His low-key, highbrow brand of humor finally hit the big time in 1972 with "The Bob Newhart Show" on CBS. Produced by the same team that created "The Mary Tyler Moore Show," it ran six years, earning a popular and critical following for its portrayal of stammering Chicago psychologist Bob Hartley. The show poked humane fun at the neuroses that lurked beneath the complacent surface of everyday American life in the '70s, much as Twain tweaked the lunacies of his own times. And the trademark telephone routine, alluded to in the show's opening credits, found its way into almost every episode.
In 1982 he brought his cardigan-sweater persona back to television in "Newhart," a sitcom in which he played subdued do-it-yourself author Dick Loudon, who managed a Vermont country inn. The master of pan was again surrounded by offbeat characters, including his caretaker, George Utley, and three yokel brothers named Larry, Darryl and Darryl. The show's final episode, after an eight-year run, earned kudos as one of the greatest TV endings of all time: Newhart awakens in bed with Suzanne Pleshette (wife Emily from "The Bob Newhart Show") and tells her he just had a peculiar dream about running an inn in Vermont.
It was classic Newhart. "I always thought of my humor as subversive. It doesn't appear to be doing what it is doing, but it does," says Newhart, who came out of the Chicago school of comedians that included Mike Nichols and Elaine May, Shelley Berman and Lenny Bruce.
In Newhart's phone routine, the audience hears only his end of the conversation. In one of his standard Abe Lincoln bits, for instance, he is Lincoln's public-relations man. "Abe's wearing a cardigan, and I'm saying, 'No, no, the focus groups love the shawl and stovepipe hats,' " he says. "It's a very effective device because it involves the audience. The audience is supplying the other end of the conversation. What I am saying is not funny, it's what is not said that is funny."
In the '90s, Newhart had two short-lived sitcoms, "Bob" and "George and Leo." And in 1998, his album "Bob Newhart's Button Down Concert" earned his most recent Grammy nomination. Since then, he has fit a full concert schedule around tee-off times.

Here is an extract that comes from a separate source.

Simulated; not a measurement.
{"series": "decomposition of an adsorbed fragment, as the site changes (reaction: GeH₃* → GeH₂* + H*; crystal: Si; face: (001)-2×1; cover of the other sites: none; other atom's group: H)", "what_changes": "the site", "about": "These values are gathered from the members' own records, and the series may have further members that aren't given here. A pair of members is compared in the methods that have both. The methods disagree on it if two put it in opposite orders, each by more than any stated margin, and it's otherwise too close to tell if one is within that margin. Signs are counted likewise. A percentage is null where the mean size is within the margin. Agreement between methods doesn't show that they're right.", "quantities": [{"quantity": "the barrier from the lowest earlier minimum on the surface to the saddle, in eV", "methods_and_checks": ["Plane-wave PAW DFT on slabs in the DFT code, with no zero-point terms. A learned potential proposed the structures, r²SCAN+rVV10 converged them, and any other method is a single point on those. This sort of step missed our check against measurements. Against a barrier that we estimated from the measured lifetime of SiH₃ on Si(001) and an assumed prefactor, with zero-point terms added and the lowest of our mechanisms, r²SCAN+rVV10 was 0.34 eV too low (36% of its size). On the same structures the error was 0.34 eV (37%) in HSE06-D3(BJ), 0.53 eV (56%) in rev-vdW-DF2, 0.40 eV (43%) in RPBE. RPBE has no dispersion term, so can put a state that dispersion binds, as it does a large adsorbed molecule, far too high. The methods' agreement is therefore also counted without it."], "members": [{"member": "at neighbouring atoms of two dimers in one row (Si–GeH₃ and Si–H)", "note": "Its own record lists a doubt.", "r²SCAN+rVV10": 0.48, "HSE06-D3(BJ)": 0.47, "rev-vdW-DF2": 0.26, "RPBE": 0.4}, {"member": "at the two atoms of one dimer (Si–GeH₃ and Si–H)", "note": "Its own record lists a doubt.", "r²SCAN+rVV10": 0.75, "HSE06-D3(BJ)": 0.87, "rev-vdW-DF2": 0.78, "RPBE": 0.91}], "agreement": {"margin": 0.03, "all methods but RPBE": {"on_each_member's_sign": {"agree": 2, "disagree": 0}, "on_each_pair's_order": {"agree": 1, "disagree": 0}}, "all methods": {"on_each_member's_sign": {"agree": 2, "disagree": 0}, "on_each_pair's_order": {"agree": 1, "disagree": 0}}, "HSE06-D3(BJ) against r²SCAN+rVV10": {"on_each_member's_sign": {"agree": 2, "disagree": 0}, "on_each_pair's_order": {"agree": 1, "disagree": 0}, "mean_difference": 0.055, "mean_absolute_difference_as_percent_of_the_mean_size": 10.6, "mean_absolute_difference_in_changes_between_members_as_percent_of_their_mean_size": 48.1}, "rev-vdW-DF2 against r²SCAN+rVV10": {"on_each_member's_sign": {"agree": 2, "disagree": 0}, "on_each_pair's_order": {"agree": 1, "disagree": 0}, "mean_difference": -0.095, "mean_absolute_difference_as_percent_of_the_mean_size": 20.3, "mean_absolute_difference_in_changes_between_members_as_percent_of_their_mean_size": 92.6}, "RPBE against r²SCAN+rVV10": {"on_each_member's_sign": {"agree": 2, "disagree": 0}, "on_each_pair's_order": {"agree": 1, "disagree": 0}, "mean_difference": 0.04, "mean_absolute_difference_as_percent_of_the_mean_size": 19.5, "mean_absolute_difference_in_changes_between_members_as_percent_of_their_mean_size": 88.9}}}, {"quantity": "the largest rise on the whole way from the reactants to the products, any desorption included, in eV", "methods_and_checks": ["Plane-wave PAW DFT on slabs in the DFT code, with no zero-point terms. A learned potential proposed the structures, r²SCAN+rVV10 converged them, and any other method is a single point on those. This sort of step missed our check against measurements. Against a barrier that we estimated from the measured lifetime of SiH₃ on Si(001) and an assumed prefactor, with zero-point terms added and the lowest of our mechanisms, r²SCAN+rVV10 was 0.34 eV too low (36% of its size). On the same structures the error was 0.34 eV (37%) in HSE06-D3(BJ), 0.53 eV (56%) in rev-vdW-DF2, 0.40 eV (43%) in RPBE. RPBE has no dispersion term, so can put a state that dispersion binds, as it does a large adsorbed molecule, far too high. The methods' agreement is therefore also counted without it."], "members": [{"member": "at neighbouring atoms of two dimers in one row (Si–GeH₃ and Si–H)", "note": "Its own record lists a doubt.", "r²SCAN+rVV10": 0.48, "HSE06-D3(BJ)": 0.47, "rev-vdW-DF2": 0.26, "RPBE": 0.4}, {"member": "at the two atoms of one dimer (Si–GeH₃ and Si–H)", "note": "Its own record lists a doubt.", "r²SCAN+rVV10": 0.75, "HSE06-D3(BJ)": 0.87, "rev-vdW-DF2": 0.78, "RPBE": 0.91}], "agreement": {"margin": 0.03, "all methods but RPBE": {"on_each_member's_sign": {"agree": 2, "disagree": 0}, "on_each_pair's_order": {"agree": 1, "disagree": 0}}, "all methods": {"on_each_member's_sign": {"agree": 2, "disagree": 0}, "on_each_pair's_order": {"agree": 1, "disagree": 0}}, "HSE06-D3(BJ) against r²SCAN+rVV10": {"on_each_member's_sign": {"agree": 2, "disagree": 0}, "on_each_pair's_order": {"agree": 1, "disagree": 0}, "mean_difference": 0.055, "mean_absolute_difference_as_percent_of_the_mean_size": 10.6, "mean_absolute_difference_in_changes_between_members_as_percent_of_their_mean_size": 48.1}, "rev-vdW-DF2 against r²SCAN+rVV10": {"on_each_member's_sign": {"agree": 2, "disagree": 0}, "on_each_pair's_order": {"agree": 1, "disagree": 0}, "mean_difference": -0.095, "mean_absolute_difference_as_percent_of_the_mean_size": 20.3, "mean_absolute_difference_in_changes_between_members_as_percent_of_their_mean_size": 92.6}, "RPBE against r²SCAN+rVV10": {"on_each_member's_sign": {"agree": 2, "disagree": 0}, "on_each_pair's_order": {"agree": 1, "disagree": 0}, "mean_difference": 0.04, "mean_absolute_difference_as_percent_of_the_mean_size": 19.5, "mean_absolute_difference_in_changes_between_members_as_percent_of_their_mean_size": 88.9}}}, {"quantity": "the reaction energy, in eV", "methods_and_checks": ["Plane-wave PAW DFT on slabs in the DFT code, with no zero-point terms. A learned potential proposed the structures, r²SCAN+rVV10 converged them, and any other method is a single point on those. This sort of step missed our check against measurements. Against a barrier that we estimated from the measured lifetime of SiH₃ on Si(001) and an assumed prefactor, with zero-point terms added and the lowest of our mechanisms, r²SCAN+rVV10 was 0.34 eV too low (36% of its size). On the same structures the error was 0.34 eV (37%) in HSE06-D3(BJ), 0.53 eV (56%) in rev-vdW-DF2, 0.40 eV (43%) in RPBE. RPBE has no dispersion term, so can put a state that dispersion binds, as it does a large adsorbed molecule, far too high. The methods' agreement is therefore also counted without it."], "members": [{"member": "at neighbouring atoms of two dimers in one row (Si–GeH₃ and Si–H)", "note": "Its own record lists a doubt.", "r²SCAN+rVV10": -1.02, "HSE06-D3(BJ)": -0.96, "rev-vdW-DF2": -1.02, "RPBE": -0.95}, {"member": "at the two atoms of one dimer (Si–GeH₃ and Si–H)", "note": "Its own record lists a doubt.", "r²SCAN+rVV10": -1.05, "HSE06-D3(BJ)": -0.97, "rev-vdW-DF2": -0.94, "RPBE": -0.86}], "agreement": {"margin": 0.03, "all methods but RPBE": {"on_each_member's_sign": {"agree": 2, "disagree": 0}, "on_each_pair's_order": {"agree": 0, "disagree": 0, "too_close_to_tell": 1}}, "all methods": {"on_each_member's_sign": {"agree": 2, "disagree": 0}, "on_each_pair's_order": {"agree": 0, "disagree": 0, "too_close_to_tell": 1}}, "HSE06-D3(BJ) against r²SCAN+rVV10": {"on_each_member's_sign": {"agree": 2, "disagree": 0}, "on_each_pair's_order": {"agree": 0, "disagree": 0, "too_close_to_tell": 1}, "mean_difference": 0.07, "mean_absolute_difference_as_percent_of_the_mean_size": 6.8, "mean_absolute_difference_in_changes_between_members_as_percent_of_their_mean_size": 66.7}, "rev-vdW-DF2 against r²SCAN+rVV10": {"on_each_member's_sign": {"agree": 2, "disagree": 0}, "on_each_pair's_order": {"agree": 0, "disagree": 0, "too_close_to_tell": 1}, "mean_difference": 0.055, "mean_absolute_difference_as_percent_of_the_mean_size": 5.3, "mean_absolute_difference_in_changes_between_members_as_percent_of_their_mean_size": 366.7}, "RPBE against r²SCAN+rVV10": {"on_each_member's_sign": {"agree": 2, "disagree": 0}, "on_each_pair's_order": {"agree": 0, "disagree": 0, "too_close_to_tell": 1}, "mean_difference": 0.13, "mean_absolute_difference_as_percent_of_the_mean_size": 12.6, "mean_absolute_difference_in_changes_between_members_as_percent_of_their_mean_size": 400.0}}}]}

And now the award. Mark Krantz, co-producer of the Kennedy Center's American Humor series of comedy-related events, says Newhart is a perfect choice: "The honorees have had careers in film, onstage, in the written word, they make great albums." Previous winners, chosen by the Kennedy Center board, are Richard Pryor, Jonathan Winters, Carl Reiner and Whoopi Goldberg.
Newhart says he has recently reread Mark Twain and is humbled by the durability of his wit and wisdom. "I'm still in shock that I won," he says. Then he laughs at the possibility that, as the award is presented, he'll awaken next to Suzanne Pleshette.
"Honey, I just had a dream you wouldn't believe. I just dreamed I won the Mark Twain Award!" he says, then carries on the other end of the conversation.
"Okay, that's it. No more Chinese food for you before bedtime."